The term baud is synonymous with symbol rate, but is less frequently used today as it has in the past been commonly misused to mean bit rate or data rate.
The symbol rate of a signal can be directly measured using an oscilloscope (in the time domain, measuring the time between transitions) or a spectrometer (in the frequency domain, measuring the bandwidth).
There is no fixed relationship between the symbol rate and the bit rate. The simplest digital communication links (such as individual wires on a motherboard) typically have a symbol rate equal to the bit rate. Common communication links such as RS-232, EIA-485, USB, and FireWire typically have a symbol rate slightly higher than the data bit rate, due to the overhead of extra non-data symbols used for self-synchronizing code and error detection. Other communication links (such as communication by modem over telephone, and digital television) have a symbol rate much lower than the bit rate (they transmit many bits per symbol).
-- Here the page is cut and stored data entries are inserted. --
Crystal	Space group	Case	Theory	Remark	Result
Co4S3Sb4Se	R3, no. 146	-	r2SCAN meta-GGA	doubtful	direction-averaged hole mass mh (harmonic mean) 0.469 m_e
Br6Ni2Pb	P-31m, no. 162	-	HLE16	-	direction-averaged hole mass mh (harmonic mean) 2.625 m_e; maximum spin magnetic moment on a single atom 1.279 μB
F2O2Pd	P-1, no. 2	+2.4% biaxial strain in the (100) plane	DFT-LDA	-	direction-averaged hole mass mh (harmonic mean) 2.908 m_e
Mg2CdHgTe4	I-4	+3% biaxial strain in the (001) plane, other dimensions held	GGA-PBEsol	-	direction-averaged hole mass mh (harmonic mean) 0.230 m_e; ΔE vs. the undeformed cell 14.26 meV per atom; average in-plane stress (σxx + σyy)/2 (tensile > 0) 2.160 GPa
AlGaS3	R3m	-	N12	doubtful	direction-averaged hole mass mh (harmonic mean) 0.653 m_e
Br2GeI	C2/m, no. 12	at 3 GPa	DFT-LDA	-	direction-averaged hole mass mh (harmonic mean) 1.656 m_e
Na2AgTlF6	R3	-3% biaxial strain in the (11-20) plane, other dimensions held	HSE06 hybrid DFT	doubtful	direction-averaged hole mass mh (harmonic mean) 6.879 m_e
Ga2MgN4Sn	Pmm2, no. 25	-	GLLB-SC	doubtful	direction-averaged hole mass mh (harmonic mean) 1.738 m_e
BeTe	F-43m	-	GGA-PBEsol	-	direction-averaged hole mass mh (harmonic mean) 0.274 m_e
AlHgN3O6	R3, no. 146	-	r2SCAN meta-GGA	doubtful	direction-averaged hole mass mh (harmonic mean) 8.103 m_e
C10H10Br4N2Pt	C2/m, no. 12	on the lattice of C10H10Cl4N2Pt	rVV10	doubtful	direction-averaged hole mass mh (harmonic mean) 1.908 m_e
C3I3N3	R-3c, no. 167	at 4.5 GPa	DFT-LDA	-	direction-averaged hole mass mh (harmonic mean) 1.261 m_e
BaO7Si2Zn2	Cmcm, no. 63	+4.5% shear strain between [100] and [001]	GGA-PBEsol	-	direction-averaged hole mass mh (harmonic mean) 2.527 m_e; median energy of optical transitions 10.78 eV; ΔE vs. the undeformed cell 4.454 meV per atom; shearing stress 2.249 GPa
HfZrSeO5	Pm	-1.5% uniaxial strain along [010], other dimensions held	r2SCAN+D3(BJ)	doubtful	direction-averaged hole mass mh (harmonic mean) 0.575 m_e
2H-barium nickel trioxide	-	-	GGA-PBEsol	-	direction-averaged hole mass mh (harmonic mean) 2.026 m_e
S3SnSr2	C2/c, no. 15	-	HSE06 hybrid DFT	doubtful	direction-averaged hole mass mh (harmonic mean) 0.529 m_e
silicon(IV) oxide	P21, no. 4	-	r2SCAN meta-GGA	doubtful	direction-averaged hole mass mh (harmonic mean) 2.623 m_e
Ag2Cl6NaY	R3, no. 146	at 6 GPa	r2SCAN+rVV10	doubtful	direction-averaged hole mass mh (harmonic mean) 2.795 m_e
InGaS3	R3m	-	optB88-vdW	doubtful: the gap is so narrow that the bands may be inverted	direction-averaged hole mass mh (harmonic mean) 0.778 m_e
BrClGe	C2/m, no. 12	at 4 GPa	rev-vdW-DF2	-	direction-averaged hole mass mh (harmonic mean) 0.738 m_e
Ag3CuS2	I41/a	-	r2SCAN meta-GGA	doubtful	direction-averaged hole mass mh (harmonic mean) 0.748 m_e
C20Cl14N4	P-1, no. 2	at 3 GPa	r2SCAN meta-GGA	-	direction-averaged hole mass mh (harmonic mean) 3.153 m_e
CsCdInP2	C2/m	-	r2SCAN meta-GGA	-	direction-averaged hole mass mh (harmonic mean) 0.788 m_e
Br6Cs2KY	Fm-3m, no. 225	+3.6% biaxial strain in the (001) plane, other dimensions held	GGA-PBEsol	doubtful	direction-averaged hole mass mh (harmonic mean) 1.889 m_e
CdGa2AsPO7	R3	-	r2SCAN meta-GGA	doubtful	direction-averaged hole mass mh (harmonic mean) 6.300 m_e
C4H10N2O4	Pccn, no. 56	+2% biaxial strain in the (010) plane, other dimensions held	r2SCAN+D3(BJ)-ATM	doubtful: the cell isn't fully relaxed	direction-averaged hole mass mh (harmonic mean) 8.057 m_e; ΔE vs. the undeformed cell 0.850 meV per atom; average in-plane stress (σxx + σyy)/2 (tensile > 0) 0.675 GPa
carbon dioxide phase III	-	-	r2SCAN+D3(BJ)	-	direction-averaged hole mass mh (harmonic mean) 2.817 m_e
AlAsGaP	P3m1, no. 156	+3% biaxial strain in the (0001) plane	MS2	-	direction-averaged hole mass mh (harmonic mean) 0.226 m_e; ΔE vs. the undeformed cell 21.60 meV per atom; average in-plane stress (σxx + σyy)/2 (tensile > 0) 5.148 GPa
Br2Cl4SeTl2	I4/mmm, no. 139	+1.5% biaxial strain in the (001) plane	GGA-PBEsol	-	direction-averaged hole mass mh (harmonic mean) 1.477 m_e; ΔE vs. the undeformed cell 0.892 meV per atom; average in-plane stress (σxx + σyy)/2 (tensile > 0) 0.392 GPa
Cs2LiNF6	Fm-3m	at 3 GPa	HSE06 hybrid DFT	doubtful	direction-averaged hole mass mh (harmonic mean) 3.350 m_e
chalcopyrite silver selenogallate	-	+2.25% shear strain between [110] and [001]	GGA-PBEsol	doubtful: the gap is so narrow that the bands may be inverted	direction-averaged hole mass mh (harmonic mean) 0.085 m_e
α-plumbous oxide	-	-	DFT-LDA	-	direction-averaged hole mass mh (harmonic mean) 2.548 m_e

Computed values

* Ga4P2AsSb (space group Pm): PBE density 4.690 g/cm³, mean distance to the nearest neighbour 2.435 Å, lattice constant a 7.041 Å, lattice constant b 4.062 Å, lattice constant c 7.051 Å, β of the conventional cell 109.3 °
* Hg9Ni2K (space group P6/mmm): PBE density 10.84 g/cm³, mean distance to the nearest neighbour 2.873 Å, lattice constant a 9.060 Å, lattice constant c 4.226 Å, mean distance from the Ni site to its 9 nearest neighbours 2.822 Å
* Bi2RuVO6 (space group P4/mmm): PBEsol density 9.383 g/cm³, mean distance to the nearest neighbour 2.080 Å, lattice constant a 5.436 Å, lattice constant c 3.988 Å, mean distance from the V site to its 6 nearest neighbours 1.921 Å
* α-CsCl (space group Pm-3m), +0.75% biaxial strain in the (110) plane: PBE density 3.724 g/cm³, mean distance to the nearest neighbour 3.637 Å, shortest distance from Cl to its first shell of neighbours 3.637 Å, longest distance from Cl to its first shell of neighbours 3.670 Å, strain normal to the (110) plane -0.607 %; vs observed: unstrained CsCl (cubic, Pm-3m): density = 3.97 g/cm³
* α-sodium tetrahydridoborate (space group F-43m): PBEsol density 1.164 g/cm³, mean distance to the nearest neighbour 1.440 Å, lattice constant a 5.998 Å, shortest distance from Na to another atom 2.500 Å; vs observed: a = 6.148 Å (cubic F-43m, above 190 K); NaBH4 (Fm-3m): density = 1.074 g/cm³ (298 K)
* Lu3AlO6 (space group Pm): PBEsol density 8.376 g/cm³, mean distance to the nearest neighbour 2.039 Å, lattice constant a 6.060 Å, lattice constant b 3.414 Å, lattice constant c 6.603 Å, β of the conventional cell 109.9 °
* Si2GeP4 (space group P21/m): PBE density 2.660 g/cm³, mean distance to the nearest neighbour 2.272 Å, lattice constant a 9.786 Å, lattice constant b 3.727 Å, lattice constant c 9.931 Å, β of the conventional cell 119.4 °
* Pb2ZrTiO6 (lead zirconate titanate 50/50) (space group P4/mmm): PBEsol density 8.176 g/cm³, mean distance to the nearest neighbour 2.140 Å, lattice constant a 4.055 Å, lattice constant c 8.024 Å, mean distance from the Zr site to its 6 nearest neighbours 2.054 Å
* ZrTiTaN3 (space group P-3m1), P-3m1 order with 0% unlike pairs: PBEsol density 9.539 g/cm³, mean distance to the nearest neighbour 2.170 Å, lattice constant a 3.095 Å, lattice constant c 15.20 Å
* Cu3AuGe4 (space group P2/m): PBEsol density 8.671 g/cm³, mean distance to the nearest neighbour 2.489 Å, lattice constant a 5.045 Å, lattice constant b 3.917 Å, lattice constant c 6.572 Å, β of the conventional cell 90.27 °
* MoCaBa2O6 (space group I4/m): PBE density 5.576 g/cm³, mean distance to the nearest neighbour 2.147 Å, lattice constant a 5.955 Å, lattice constant c 8.510 Å, mean distance from the Mo site to its 6 nearest neighbours 1.940 Å; vs observed: a = 5.906, c = 8.388 Å (tetragonal tilted double perovskite (a0a0c-), 100 K, synchrotron X-ray powder diffraction)
* Zn5Ca (space group P6/mmm): PBE density 5.682 g/cm³, mean distance to the nearest neighbour 2.713 Å, lattice constant a 5.406 Å, lattice constant c 4.237 Å, mean distance from the Ca site to its 18 nearest neighbours 3.330 Å; vs observed: a = 5.39, c = 4.22 Å (D2d)
* In2GaSb3 (space group Cmcm): PBEsol density 5.965 g/cm³, mean distance to the nearest neighbour 2.789 Å, lattice constant a 4.486 Å, lattice constant b 27.55 Å, lattice constant c 5.989 Å, mean distance from the Sb site to its 3 nearest neighbours 2.843 Å
* cubic CaTiO3 (space group Pm-3m): PBE density 3.853 g/cm³, mean distance to the nearest neighbour 2.103 Å, lattice constant a 3.884 Å, mean distance from the Ca site to its 12 nearest neighbours 2.746 Å; vs observed: a = 3.85 Å (cubic perovskite, pseudocubic); CaTiO3 (perovskite, Pnma): density = 4 g/cm³ (approximate)
* In2SSeTe (space group R3m): PBE+D3(BJ) density 6.049 g/cm³, mean distance to the nearest neighbour 2.770 Å, lattice constant a 3.961 Å, lattice constant c 28.39 Å, mean distance from the In site to its 6 nearest neighbours 2.810 Å
* zinc blende magnesium selenide: PBEsol density 3.279 g/cm³, mean distance to the nearest neighbour 2.570 Å, lattice constant a 5.936 Å, shortest distance from Mg to another atom 2.570 Å; vs observed: MgSe (rock salt, Fm-3m): density = 4.21 g/cm³
* Zn2SSe (space group P-4m2): PBEsol density 4.850 g/cm³, mean distance to the nearest neighbour 2.357 Å, lattice constant a 3.883 Å, lattice constant c 5.490 Å, shortest distance from Zn to another atom 2.336 Å
* GaAl2N3 (space group P3m1): PBEsol density 4.258 g/cm³, mean distance to the nearest neighbour 1.904 Å, lattice constant a 3.136 Å, lattice constant c 15.18 Å, mean distance from the Al site to its 4 nearest neighbours 1.901 Å
* Ge4WPbO8 (space group P2/m): PBEsol density 6.053 g/cm³, mean distance to the nearest neighbour 1.860 Å, lattice constant a 7.650 Å, lattice constant b 3.121 Å, lattice constant c 9.310 Å, β of the conventional cell 92.36 °
* AlInSb2 (space group Cm): PBE density 6.197 g/cm³, mean distance to the nearest neighbour 2.856 Å, lattice constant a 6.423 Å, lattice constant b 5.737 Å, lattice constant c 6.387 Å, β of the conventional cell 118.7 °
* Cd6SSe3Te2 (space group P3m1): PBEsol density 7.106 g/cm³, mean distance to the nearest neighbour 2.825 Å, lattice constant a 4.019 Å, lattice constant c 20.02 Å, mean distance from the Cd site to its first shell of neighbours 2.866 Å
* Ga2NP (space group Pmc21): PBE density 4.819 g/cm³, mean distance to the nearest neighbour 2.094 Å, lattice constant a 3.551 Å, lattice constant b 6.159 Å, lattice constant c 5.811 Å, mean distance from the Ga site to its 2 nearest neighbours 2.031 Å
* MgTiO3 (space group Imma): PBEsol density 3.937 g/cm³, mean distance to the nearest neighbour 1.963 Å, lattice constant a 5.388 Å, lattice constant b 7.410 Å, lattice constant c 5.078 Å, mean distance from the Mg site to its 5 nearest neighbours 2.117 Å; vs observed: MgTiO3 (rhombohedral, R-3): density = 3.84 g/cm³
* CrW2Ta2Hf (space group C2/m): PBEsol density 15.82 g/cm³, mean distance to the nearest neighbour 2.698 Å, lattice constant a 8.756 Å, lattice constant b 5.252 Å, lattice constant c 5.161 Å, β of the conventional cell 121.9 °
PdPt [P4/mmm], in the PtAu lattice | PET-OMAD-S (machine-learned potential) | bulk modulus B: 163 GPa
Ba₂O₆RuTa [Fm3̄m] | hybrid DFT (HSE06) | largest single-site spin moment (m_max): 0.639 μB
ScInGaN3 [P3m1] | DFT (PBEsol) | Debye temperature ΘD from the average sound velocity: 584.8 K
Hf₃N₄Zr [Cmmm], under biaxial strain of -1.5% in the (001) plane | DFT (PBEsol) | mean atomic volume: 11.2 Å3/atom
SnSiO4 [I41md] | rigid-ion Morse (force field) (remark: without LO-TO splitting) | highest Γ-point phonon frequency: 994 cm-1
NbO₆Pb₂Ti [P4/mmm], (110) biaxial strain, ε∥ = +3.6%, ε⊥ = 0 | DFT-LDA | average distance from each atom to its closest neighbor: 2.164 Å | d_min(Ti–first shell): 2.013 Å | maximum distance from Ti to its first-shell neighbors: 2.037 Å
wurtzite GaAs [P63mc] | DFT (PBEsol) | Debye temperature ΘD from the average sound velocity: 331.6 K [experiment: GaAs (F-43m): Debye temperature = 344 K (0 K)]
Mo₇W [P2/m], (100) biaxial strain, ε∥ = +1.6%, ε⊥ = 0 | DFT (PBE) | average DOS within approximately ±0.2 eV of the Fermi level: 0.647 states/eV per atom | mean biaxial stress (tension positive): 8.897 GPa
Mn₂SeTe [P3m1], magnetic moments reversed on every other (112̄0) plane | DFT (PBEsol) | largest single-site spin moment (m_max): 3.950 μB | energy referenced to the solution from a ferromagnetic initial guess: -258.4 meV per Mn atom
Au₂Ge₂Te₅ [P3̄m1], -0.8% [11̄00] uniaxial strain | rev-vdW-DF2 | a-axis lattice constant: 4.171 Å | c lattice constant: 15.25 Å | volumetric mass density: 8.462 g/cm3 | average distance from each atom to its closest neighbor: 2.887 Å | d_min(Te–first shell): 2.830 Å | maximum distance from Te to its first-shell neighbors: 3.213 Å
HfO₈Ti₂V [Cmm2] | PET-OMat-S (machine-learned potential) | softest optical mode frequency at q = 0 (negative if unstable): -77.82 cm-1
rutile HfO2 [P42/mnm] | DFT (PBE) | ΔE relative to Pca21: -5.24 meV/atom
CdTe₄Zn₃ [Amm2] | DFT (PBEsol) | hole effective mass (harmonic mean over directions): 0.174 m_e
Ag₂GeMnO₄ [Pc] | DFT (r2SCAN) | largest single-site spin moment (m_max): 4.470 μB
O₈PbSi₂Sn [Pmmm] | MACE-MPA-0 (machine-learned potential) | mean atomic volume: 10.7 Å3/atom
InN₂Sc [Amm2] | DFT (r2SCAN) | mean atomic volume: 12.1 Å3/atom
CuCd4As3 [P-6m2], at 2 GPa | revPBE | mean atomic volume: 22.7 Å3/atom
In₂N₅Sc₃ [I4/mmm] | PBEsol0 (remark: doubtful: the step to a band edge, which was taken from another method's bands, may not hold here) | calculated Eg^dir: 2.007 eV
CsCl-type CsI [Pm3̄m], under biaxial strain of -3.6% in the (110) plane | DFT (PBE) | softest optical mode frequency at q = 0 (negative if unstable): 42.25 cm-1 | average electronic part of the relative permittivity: 3.296 | zero-frequency electronic refractive index (directional average): 1.815 [experiment: unstrained CsI (Pm-3m): electronic permittivity = 3.09 (298 K), refractive index = 1.8 (298 K, Tl-activated)]
BaO₆Sn₃Sr₂ [C2] | DFT-LDA | average nearest-neighbor distance at the 4-coordinate Sn site: 2.132 Å
wurtzite AlAs [P6₃mc], under biaxial strain of -3% in the (0001) plane | DFT (PBEsol) | E_strained − E_unstrained: 21.98 meV/atom | mean biaxial stress (tension positive): -5.266 GPa
TiNb [Cmmm], +3% biaxial strain in the (010) plane | DFT (PBE) | a-axis lattice constant: 3.360 Å | lattice parameter b: 4.466 Å | c lattice constant: 4.781 Å | volumetric mass density: 6.518 g/cm3 | average distance from each atom to its closest neighbor: 2.794 Å | d_min(Ti–first shell): 2.794 Å
S₂V, ultrathin sheet | BLYP | ionization energy: 5.66 eV
SnSSe, sheet | DFT (PBEsol) (remark: doubtful) | electron affinity: 5.10 eV
Eu3FeO [Pm-3m], -1% biaxial strain in the (110) plane | DFT (PBE) | mean atomic volume: 23.8 Å3/atom
alpha-Li₃N | DFT (PBEsol) | mean atomic volume: 10.8 Å3/atom [experiment: volume = 11.36 Å³/atom (diffraction)]
Bi₃GeSbTe₇ [P3m1] | PBE0@PBE (remark: doubtful: the step to a band edge, which was taken from another method's bands, may not hold here) | calculated Eg^dir: 1.013 eV
O₆SnTi₂ [C2] | DFT (r2SCAN) | d_min(O–first shell): 1.807 Å | maximum distance from O to its first-shell neighbors: 1.944 Å
wurtzite InP [P6₃mc], under biaxial strain of -2% in the (0001) plane | PET-OMAD-S+D3(BJ) (machine-learned potential) | E_strained − E_unstrained: 8.835 meV/atom | mean biaxial stress (tension positive): -2.918 GPa
HfS₃SeV, ultrathin sheet | DFT-LDA | average distance from each atom to its closest neighbor: 2.394 Å | separation of the outermost nuclei along the surface normal: 3.062 Å | a-axis lattice constant: 3.360 Å | lattice parameter b: 5.847 Å | average nearest-neighbor distance at the 6-coordinate V site: 2.398 Å
TaMoSe2Te2 [P-6m2], -2.4% uniaxial strain along [1-100] | optB88-vdW | average DOS within approximately ±0.2 eV of the Fermi level: 0.575 states/eV per atom | E_strained − E_unstrained: 5.541 meV/atom | longitudinal stress in uniaxial tension (+) or compression (−): -2.942 GPa
Ge₃Sn₅ [Cm], 75% unlike-species pairs, Cm ordering | r2SCAN+D3(BJ) | average DOS within approximately ±0.2 eV of the Fermi level: 0.036 states/eV per atom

Some communication links (such as GPS transmissions, CDMA cell phones, and other spread spectrum links) have a symbol rate much higher than the data rate (they transmit many symbols called "chips" per data bit).
Example
In digital television transmission the symbol rate calculation is:
symbol rate in symbols per second = (Data rate in bits per second * 204) / (188 * bits per symbol)
The 204 is the number of bytes in a packet including the 16 trailing Reed-Solomon error checking and correction bytes. The 188 is the number of data bytes (187 bytes) plus the leading packet sync byte (0x47).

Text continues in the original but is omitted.